TORONTO – Ontario’s third cap-and-trade auction has sold out of all allowances.
The September auction follows two similarly successful efforts in March and June, all of which are aimed at lowering greenhouse gas emissions in the province.
The government puts caps on the amount of pollution companies in certain industries can emit, and if they exceed those limits they must buy allowances at auction or from other companies that come in under their limits.
The first auction in March brought in $472 million and the June results show the second auction brought in about $504 million.
The government says the most recent auction brought in just shy of $526 million, bringing the total for the program to roughly $1.5 billion.
Revenues are being put toward green projects including retrofitting homes and putting fuel-efficient school buses on the road.
“Ontario needs a realistic approach to fighting climate change that balances affordability with action,” Environment Minister Chris Ballard said in a statement. “That’s why our plan, which puts a cap on the pollution businesses can release into the atmosphere and stimulates low-carbon choices, comes at the cheapest price possible for people and our economy.”

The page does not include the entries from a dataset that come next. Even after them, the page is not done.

Computed values

At the AM05 level, Y2CdP2Br2 in R3m shows a hole mass (harmonic mean over directions) of 1.680 m_e.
r2SCAN+rVV10 gives CsNb6Te8 (P-3, no. 147) a net magnetic moment μ of 0.00 Bohr magnetons per atom.

DFT-r2SCAN gives Zr2Zn3Ga3 (Pmmm, no. 47) a net magnetic moment μ of 0.00 Bohr magnetons per atom.

DFT-r2SCAN predicts that CaNbO4 (P-1, no. 2) has a net magnetic moment μ of 0.00 Bohr magnetons per atom.

DFT-HSE06 predicts that Mg4Mo2O9 (C2/c, no. 15) (remark: the magnetic order is undecided) has a net magnetic moment μ of 0.13 Bohr magnetons per atom.

DFT-r2SCAN predicts that ScZr5N6 (C2/m, no. 12) has a net magnetic moment μ of 0.00 Bohr magnetons per atom.

DFT-r2SCAN predicts that Ni2NbSb (Fm-3m) has a net magnetic moment μ of 0.00 Bohr magnetons per atom.

DFT-r2SCAN gives SrIn2Sn2 (P-3m1, no. 164) a net magnetic moment μ of 0.00 Bohr magnetons per atom.

DFT-r2SCAN gives CuPtS2 (C2/m, no. 12) a net magnetic moment μ of 0.00 Bohr magnetons per atom.

DFT-HSE06 predicts that Na2MgGeO4 (I-4, no. 82) has a net magnetic moment μ of 0.00 Bohr magnetons per atom.

DFT-r2SCAN predicts that Mg4Ir7As6 (Im-3m, no. 229) has a net magnetic moment μ of 0.00 Bohr magnetons per atom.

DFT-r2SCAN gives YCuSn (P63mc) a net magnetic moment μ of 0.00 Bohr magnetons per atom.

DFT-r2SCAN predicts that HfTaC2 (R-3m, no. 166) has a net magnetic moment μ of 0.00 Bohr magnetons per atom.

Calculated properties

formula & symmetry & method & remark & result \\
\hline
monoclinic Cl4 Cs2 O2 Pu1 & C2/m & r2SCAN+U & - & d_NN(Pu–O) 1.74 Å; d_NN(Pu–Cl) 2.68 Å; d_NN(Cs–Cl) 3.56 Å \\
VFe2Ni & P4/mmm & r2SCAN & - & absorptive part of the interband relative permittivity at 0.5 eV 59; absorptive part of the interband relative permittivity at 0.75 eV 34; absorptive part of the interband relative permittivity at 1 eV 26; absorptive part of the interband relative permittivity at 1.25 eV 26; absorptive part of the interband relative permittivity at 1.5 eV 35; absorptive part of the interband relative permittivity at 2 eV 44 \\
monoclinic C₈H₁₂N₂O₈Zn & P2₁/c & r2SCAN+rVV10 & - & density of states effective mass for electrons 15 m_0; N_c at 300 K 1.4e+21 per cm³; energy distance from the lowest conduction band to the next 0.00 eV; effective hole mass 15 m_0; m*_DOS,h 15 m_0; 300 K effective density of valence-band states N_V 1.4e+21 per cm³ \\
rhombohedral Al1 Sc2 Zn16 & R3m & r2SCAN & metallic, and in good metals electrons carry most of the heat & K/μ 1.57; v_l 5.18 km/s; shear-wave speed c_s 3.04 km/s; mean sound speed 3.37 km/s; Debye temperature 407 K; κ_L,min 1.0 W m-1 K-1 \\
orthorhombic Se1 Y2 & Cmcm & r2SCAN+rVV10 & - & electronic DOS at the Fermi energy 0.67 per eV per atom \\
triclinic O14 P4 Sn1 V2 & P1 & r2SCAN+U & - & mean Bader atomic volume of tin 22.1 Å3; mean Bader atomic volume of vanadium 7.9 Å3; mean Bader atomic volume of phosphorus 2.8 Å3; mean Bader atomic volume of oxygen 15.2 Å3 \\
orthorhombic Br1 Ce3 O4 & Cmcm & HSE06 & - & magnitude of the largest Ce magnetic moment within atomic spheres 0.93 Bohr magnetons \\
tetragonal Ge4 Ni4 Sr1 & I4/m & r2SCAN & - & calculated bandgap 0.0 eV \\
orthorhombic Be1 Zr1 & Cmcm & r2SCAN & - & bare Drude plasma energy 3.75 eV; minimum unscreened plasma energy over polarizations 2.82 eV; lowest volume plasmon energy E_p 6.88 eV; Q_LSP (−ε′/ε″) at 633 nm 0.14; solar absorptance of an opaque sample 43 %; visible light transmittance of a 10 nm film 33 % \\
tetragonal La1 P2 Pt2 & I4/mmm & r2SCAN & - & intraband plasma frequency 3.02 eV; √⟨v_F²⟩ 6.22 ×10⁵ m/s; electrical resistivity times electron MFP 35.0 ×10⁻¹⁶ Ω m²; minimum unscreened plasma frequency 2.20 eV; ħω_p (max) 3.36 eV; ρ_0λ along the best axis 29.2 ×10⁻¹⁶ Ω m² \\
trigonal Bi3 Pt2 Te1 & P-3m1 & r2SCAN+rVV10 & - & color coordinate L* 83; a* coordinate in CIELAB color space 4; b* 1; C* (CIELAB color) 4 \\
orthorhombic Fe1 Ni4 Y1 & Cmmm & r2SCAN & - & electric field gradient (EFG) V_zz at yttrium nuclei 6.73 ×10²¹ V/m²; yttrium electric field gradient (EFG) asymmetry parameter 0.28; electric field gradient (EFG) V_zz at iron nuclei 5.65 ×10²¹ V/m²; iron electric field gradient (EFG) asymmetry parameter 0.61 \\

Computed values

According to HSE06, Na on Mg's site in MgO in Fm-3m (in its lowest form at each charge) (remark: the supercell may bias an open shell's anisotropy; not checked against measurements) has a slope of the defect formation energy versus biaxial strain in the (001) plane (tensile positive) for charge state 0 of -82 meV/%, a strain derivative of the defect formation energy for uniaxial stress along [110] (tensile strain positive), charge state 0, minimum over defect orientations of -47 meV/% and a strain derivative of the defect formation energy for uniaxial stress along [110] (tensile strain positive), charge state 0, maximum over defect orientations of -31 meV/%. According to r2SCAN, a Cu atom occupying a Ga lattice site in beta-Ga2O3 in C2/m (ground-state configuration in each charge state) (remark: the supercell may bias an open shell's anisotropy; not checked against measurements) has a biaxial strain coefficient of the formation energy ((001) plane, tensile strain positive) in charge state +1, Fermi energy at the valence-band maximum of 15 meV/% and a dE_f/dε (uniaxial stress ∥ [100], tensile ε > 0, q = +1, EF = E_VBM) of 6 meV/%. According to HSE06, a vacancy of O next to a vacancy of O in alpha-Al2O3 in R-3c (in its lowest form at each charge) (remark: the supercell may bias an open shell's anisotropy; not checked against measurements) has a biaxial strain coefficient of the formation energy ((001) plane, tensile strain positive) in charge state +1, Fermi energy at the valence-band maximum of 95 meV/%, a lowest slope of formation energy vs. tensile strain among defect orientations, uniaxial stress along [100], charge +1, Fermi level at the valence band maximum of 22 meV/% and a max ∂E_form/∂ε for [100] uniaxial stress, tension positive, maximum taken over orientations, charge state q = +1, εF = VBM of 53 meV/%. At the r2SCAN level, W on Hf's site in monoclinic HfO2 in P21/c (in its lowest form at each charge) (remark: the supercell may bias an open shell's anisotropy; not checked against measurements) shows a slope of the defect formation energy versus biaxial strain in the (001) plane (tensile positive) for charge state 0 of 35 meV/% and a dE_f/dε (uniaxial stress ∥ [100], tensile ε > 0, q = 0) of 5 meV/%.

Calculated properties

When the reaction Rh(hfac)(CO)2* + O* → Rh(CF3C(O)CC(CF3)O)(CO)2* + OH* on Rh(211) (hfac: hexafluoroacetylacetonate) is calculated with rev-vdW-DF2, the d(C–H) at the transition state for the bond being cleaved is 1.52 Å, the transition-state H–O distance for the bond being formed is 1.12 Å, the modulus of the imaginary harmonic frequency of the transition structure on a rigid slab is 890 cm^-1, the net atomic Bader charges summed over the adsorbate in the transition state is -1.71 e and the ZPE correction to the forward barrier is -0.15 eV.
We ran rev-vdW-DF2 on the dissociation of adsorbed EtCp into cyclo[C(CHCH3)CHCHCHCH]* and H* on the Mo(110) surface and found that its d(C–H) at the transition state for the bond being cleaved is 1.47 Å, its modulus of the imaginary harmonic frequency of the transition structure on a rigid slab is 812 cm^-1, its net atomic Bader charges summed over the adsorbate in the transition state is -1.06 e and its ZPE correction to the forward barrier is -0.15 eV.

DFT results

When Ba3SiSe3SO (Cm) is calculated with HSE06 (remark: doubtful: it includes the strain energy of another functional's geometry), the E_mix (ref. Ba3SiS4O and Ba3SiSe4O, both R3m) is -3.780 meV/atom.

Simulation summary

Compound & Space group & Method & Inelastic lifetime τ of 2 eV electrons in the G0W0 approximation [fs] & G₀W₀ IMFP for 2 eV electrons [nm] & G₀W₀ IMFP for 5 eV electrons [nm] & G0W0 hole lifetime at 2 eV [fs] & G0W0 hole inelastic mean free path at 2 eV [nm] \\
\hline
MoPt2-type Pt$_{2}$V & - & G0W0 from r2SCAN & 4.3 & 1.0 & 1.34 & 6.2 & 1.9 \\
Y2Ir2Sn & C2/c & G0W0 from r2SCAN & 5.5 & 2.0 & 0.4 & 5.8 & 1.3 \\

The government said the auction saw 25,296,367 current allowances sell at a settlement price of $18.56 each, down slightly from the $18.72 per allowance recorded at the June auction.
Sales of future vintage credits continued an upward trajectory established in the second auction.
In addition to current allowances, bidders could also purchase credits for the year 2020. The government sold a quarter of future allowances at the first auction and roughly halt at the second, but said they sold out during the latest round of bidding.
The latest auction results put the province on track for the $1.8 billion the Liberal government expects to come from the quarterly auctions in 2017. Earlier this year, the government revised its projections downward for subsequent years, saying it expects about $1.4 billion annually, assuming the auctions sell an average of 80 per cent of allowances.
Since Jan. 1, cap and trade has added 4.3 cents per litre to the price of gasoline and about $80 a year to natural gas home heating costs, in addition to indirect costs that will be passed onto consumers.